Please write every entry out again, exactly as it reads below.

(PROVIDED RECORDS)

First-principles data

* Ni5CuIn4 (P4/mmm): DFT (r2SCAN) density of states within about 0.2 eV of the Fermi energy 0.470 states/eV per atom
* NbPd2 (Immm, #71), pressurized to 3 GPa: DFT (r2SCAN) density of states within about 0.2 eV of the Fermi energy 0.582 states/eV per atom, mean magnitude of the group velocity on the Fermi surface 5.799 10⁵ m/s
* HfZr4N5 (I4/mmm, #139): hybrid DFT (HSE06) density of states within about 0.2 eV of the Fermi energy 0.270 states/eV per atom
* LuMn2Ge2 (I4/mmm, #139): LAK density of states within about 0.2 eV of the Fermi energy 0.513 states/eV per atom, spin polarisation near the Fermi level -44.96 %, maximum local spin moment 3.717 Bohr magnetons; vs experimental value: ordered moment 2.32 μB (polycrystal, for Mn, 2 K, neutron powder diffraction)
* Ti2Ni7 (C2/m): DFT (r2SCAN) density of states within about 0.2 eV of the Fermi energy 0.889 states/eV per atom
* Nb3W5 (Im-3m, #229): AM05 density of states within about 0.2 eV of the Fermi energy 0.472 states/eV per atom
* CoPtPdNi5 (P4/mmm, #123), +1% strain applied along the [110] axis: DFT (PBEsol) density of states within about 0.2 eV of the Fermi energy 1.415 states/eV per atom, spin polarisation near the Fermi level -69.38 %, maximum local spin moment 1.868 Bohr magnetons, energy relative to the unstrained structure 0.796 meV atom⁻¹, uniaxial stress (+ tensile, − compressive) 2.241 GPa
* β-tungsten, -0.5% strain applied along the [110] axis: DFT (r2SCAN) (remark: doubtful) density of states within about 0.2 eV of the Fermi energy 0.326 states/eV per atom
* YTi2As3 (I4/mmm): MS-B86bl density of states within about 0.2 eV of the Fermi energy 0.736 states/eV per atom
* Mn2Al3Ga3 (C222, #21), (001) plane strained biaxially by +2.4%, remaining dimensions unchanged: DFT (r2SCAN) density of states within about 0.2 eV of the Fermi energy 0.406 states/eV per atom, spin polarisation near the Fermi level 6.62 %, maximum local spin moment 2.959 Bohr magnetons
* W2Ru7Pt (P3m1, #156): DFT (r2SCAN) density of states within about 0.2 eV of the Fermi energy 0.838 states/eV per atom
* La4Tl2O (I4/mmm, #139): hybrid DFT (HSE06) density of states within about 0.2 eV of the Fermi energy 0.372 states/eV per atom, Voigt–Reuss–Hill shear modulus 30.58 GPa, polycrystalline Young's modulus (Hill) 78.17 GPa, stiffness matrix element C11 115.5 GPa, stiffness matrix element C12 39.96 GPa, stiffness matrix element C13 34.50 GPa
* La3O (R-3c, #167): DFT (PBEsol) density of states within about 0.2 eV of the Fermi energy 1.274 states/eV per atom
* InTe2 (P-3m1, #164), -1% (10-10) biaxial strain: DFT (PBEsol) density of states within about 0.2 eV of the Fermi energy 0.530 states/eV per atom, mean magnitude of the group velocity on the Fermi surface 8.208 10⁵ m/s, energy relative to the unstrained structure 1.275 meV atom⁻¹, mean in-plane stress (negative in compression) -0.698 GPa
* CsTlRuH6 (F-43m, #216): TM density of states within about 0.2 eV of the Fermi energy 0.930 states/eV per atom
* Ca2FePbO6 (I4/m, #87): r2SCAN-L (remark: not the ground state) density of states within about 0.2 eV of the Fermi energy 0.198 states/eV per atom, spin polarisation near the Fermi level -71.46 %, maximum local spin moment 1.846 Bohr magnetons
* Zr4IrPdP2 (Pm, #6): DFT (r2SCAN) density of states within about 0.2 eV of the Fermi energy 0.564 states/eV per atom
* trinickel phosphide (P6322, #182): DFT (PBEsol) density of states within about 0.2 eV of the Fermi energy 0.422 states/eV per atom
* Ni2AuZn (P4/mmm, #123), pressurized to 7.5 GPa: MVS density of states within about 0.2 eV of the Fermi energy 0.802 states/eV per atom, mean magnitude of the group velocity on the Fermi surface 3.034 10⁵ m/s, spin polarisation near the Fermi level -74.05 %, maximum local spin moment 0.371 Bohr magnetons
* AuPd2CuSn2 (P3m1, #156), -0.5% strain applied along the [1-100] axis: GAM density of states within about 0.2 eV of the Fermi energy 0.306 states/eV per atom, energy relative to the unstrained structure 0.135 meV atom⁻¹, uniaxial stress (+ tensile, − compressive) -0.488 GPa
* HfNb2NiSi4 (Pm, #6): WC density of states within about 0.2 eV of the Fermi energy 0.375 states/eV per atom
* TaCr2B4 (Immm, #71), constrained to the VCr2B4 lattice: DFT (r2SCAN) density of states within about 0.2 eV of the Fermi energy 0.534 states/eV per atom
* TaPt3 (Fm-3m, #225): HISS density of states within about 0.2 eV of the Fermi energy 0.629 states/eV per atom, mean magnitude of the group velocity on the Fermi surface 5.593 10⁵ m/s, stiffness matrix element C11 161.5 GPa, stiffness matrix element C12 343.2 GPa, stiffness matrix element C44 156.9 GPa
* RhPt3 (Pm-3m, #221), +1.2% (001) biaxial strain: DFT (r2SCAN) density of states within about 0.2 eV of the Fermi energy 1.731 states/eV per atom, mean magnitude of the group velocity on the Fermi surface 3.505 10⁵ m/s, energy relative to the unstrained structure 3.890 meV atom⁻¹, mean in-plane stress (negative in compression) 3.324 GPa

(End PROVIDED RECORDS)

RESULT BELOW:
First-principles data

* Ni5CuIn4 (P4/mmm): DFT (r2SCAN) density of states within about 0.2 eV of the Fermi energy 0.470 states/eV per atom
* NbPd2 (Immm, #71), pressurized to 3 GPa: DFT (r2SCAN) density of states within about 0.2 eV of the Fermi energy 0.582 states/eV per atom, mean magnitude of the group velocity on the Fermi surface 5.799 10⁵ m/s
* HfZr4N5 (I4/mmm, #139): hybrid DFT (HSE06) density of states within about 0.2 eV of the Fermi energy 0.270 states/eV per atom
* LuMn2Ge2 (I4/mmm, #139): LAK density of states within about 0.2 eV of the Fermi energy 0.513 states/eV per atom, spin polarisation near the Fermi level -44.96 %, maximum local spin moment 3.717 Bohr magnetons; vs experimental value: ordered moment 2.32 μB (polycrystal, for Mn, 2 K, neutron powder diffraction)
* Ti2Ni7 (C2/m): DFT (r2SCAN) density of states within about 0.2 eV of the Fermi energy 0.889 states/eV per atom
* Nb3W5 (Im-3m, #229): AM05 density of states within about 0.2 eV of the Fermi energy 0.472 states/eV per atom
* CoPtPdNi5 (P4/mmm, #123), +1% strain applied along the [110] axis: DFT (PBEsol) density of states within about 0.2 eV of the Fermi energy 1.415 states/eV per atom, spin polarisation near the Fermi level -69.38 %, maximum local spin moment 1.868 Bohr magnetons, energy relative to the unstrained structure 0.796 meV atom⁻¹, uniaxial stress (+ tensile, − compressive) 2.241 GPa
* β-tungsten, -0.5% strain applied along the [110] axis: DFT (r2SCAN) (remark: doubtful) density of states within about 0.2 eV of the Fermi energy 0.326 states/eV per atom
* YTi2As3 (I4/mmm): MS-B86bl density of states within about 0.2 eV of the Fermi energy 0.736 states/eV per atom
* Mn2Al3Ga3 (C222, #21), (001) plane strained biaxially by +2.4%, remaining dimensions unchanged: DFT (r2SCAN) density of states within about 0.2 eV of the Fermi energy 0.406 states/eV per atom, spin polarisation near the Fermi level 6.62 %, maximum local spin moment 2.959 Bohr magnetons
* W2Ru7Pt (P3m1, #156): DFT (r2SCAN) density of states within about 0.2 eV of the Fermi energy 0.838 states/eV per atom
* La4Tl2O (I4/mmm, #139): hybrid DFT (HSE06) density of states within about 0.2 eV of the Fermi energy 0.372 states/eV per atom, Voigt–Reuss–Hill shear modulus 30.58 GPa, polycrystalline Young's modulus (Hill) 78.17 GPa, stiffness matrix element C11 115.5 GPa, stiffness matrix element C12 39.96 GPa, stiffness matrix element C13 34.50 GPa
* La3O (R-3c, #167): DFT (PBEsol) density of states within about 0.2 eV of the Fermi energy 1.274 states/eV per atom
* InTe2 (P-3m1, #164), -1% (10-10) biaxial strain: DFT (PBEsol) density of states within about 0.2 eV of the Fermi energy 0.530 states/eV per atom, mean magnitude of the group velocity on the Fermi surface 8.208 10⁵ m/s, energy relative to the unstrained structure 1.275 meV atom⁻¹, mean in-plane stress (negative in compression) -0.698 GPa
* CsTlRuH6 (F-43m, #216): TM density of states within about 0.2 eV of the Fermi energy 0.930 states/eV per atom
* Ca2FePbO6 (I4/m, #87): r2SCAN-L (remark: not the ground state) density of states within about 0.2 eV of the Fermi energy 0.198 states/eV per atom, spin polarisation near the Fermi level -71.46 %, maximum local spin moment 1.846 Bohr magnetons
* Zr4IrPdP2 (Pm, #6): DFT (r2SCAN) density of states within about 0.2 eV of the Fermi energy 0.564 states/eV per atom
* trinickel phosphide (P6322, #182): DFT (PBEsol) density of states within about 0.2 eV of the Fermi energy 0.422 states/eV per atom
* Ni2AuZn (P4/mmm, #123), pressurized to 7.5 GPa: MVS density of states within about 0.2 eV of the Fermi energy 0.802 states/eV per atom, mean magnitude of the group velocity on the Fermi surface 3.034 10⁵ m/s, spin polarisation near the Fermi level -74.05 %, maximum local spin moment 0.371 Bohr magnetons
* AuPd2CuSn2 (P3m1, #156), -0.5% strain applied along the [1-100] axis: GAM density of states within about 0.2 eV of the Fermi energy 0.306 states/eV per atom, energy relative to the unstrained structure 0.135 meV atom⁻¹, uniaxial stress (+ tensile, − compressive) -0.488 GPa
* HfNb2NiSi4 (Pm, #6): WC density of states within about 0.2 eV of the Fermi energy 0.375 states/eV per atom
* TaCr2B4 (Immm, #71), constrained to the VCr2B4 lattice: DFT (r2SCAN) density of states within about 0.2 eV of the Fermi energy 0.534 states/eV per atom
* TaPt3 (Fm-3m, #225): HISS density of states within about 0.2 eV of the Fermi energy 0.629 states/eV per atom, mean magnitude of the group velocity on the Fermi surface 5.593 10⁵ m/s, stiffness matrix element C11 161.5 GPa, stiffness matrix element C12 343.2 GPa, stiffness matrix element C44 156.9 GPa
* RhPt3 (Pm-3m, #221), +1.2% (001) biaxial strain: DFT (r2SCAN) density of states within about 0.2 eV of the Fermi energy 1.731 states/eV per atom, mean magnitude of the group velocity on the Fermi surface 3.505 10⁵ m/s, energy relative to the unstrained structure 3.890 meV atom⁻¹, mean in-plane stress (negative in compression) 3.324 GPa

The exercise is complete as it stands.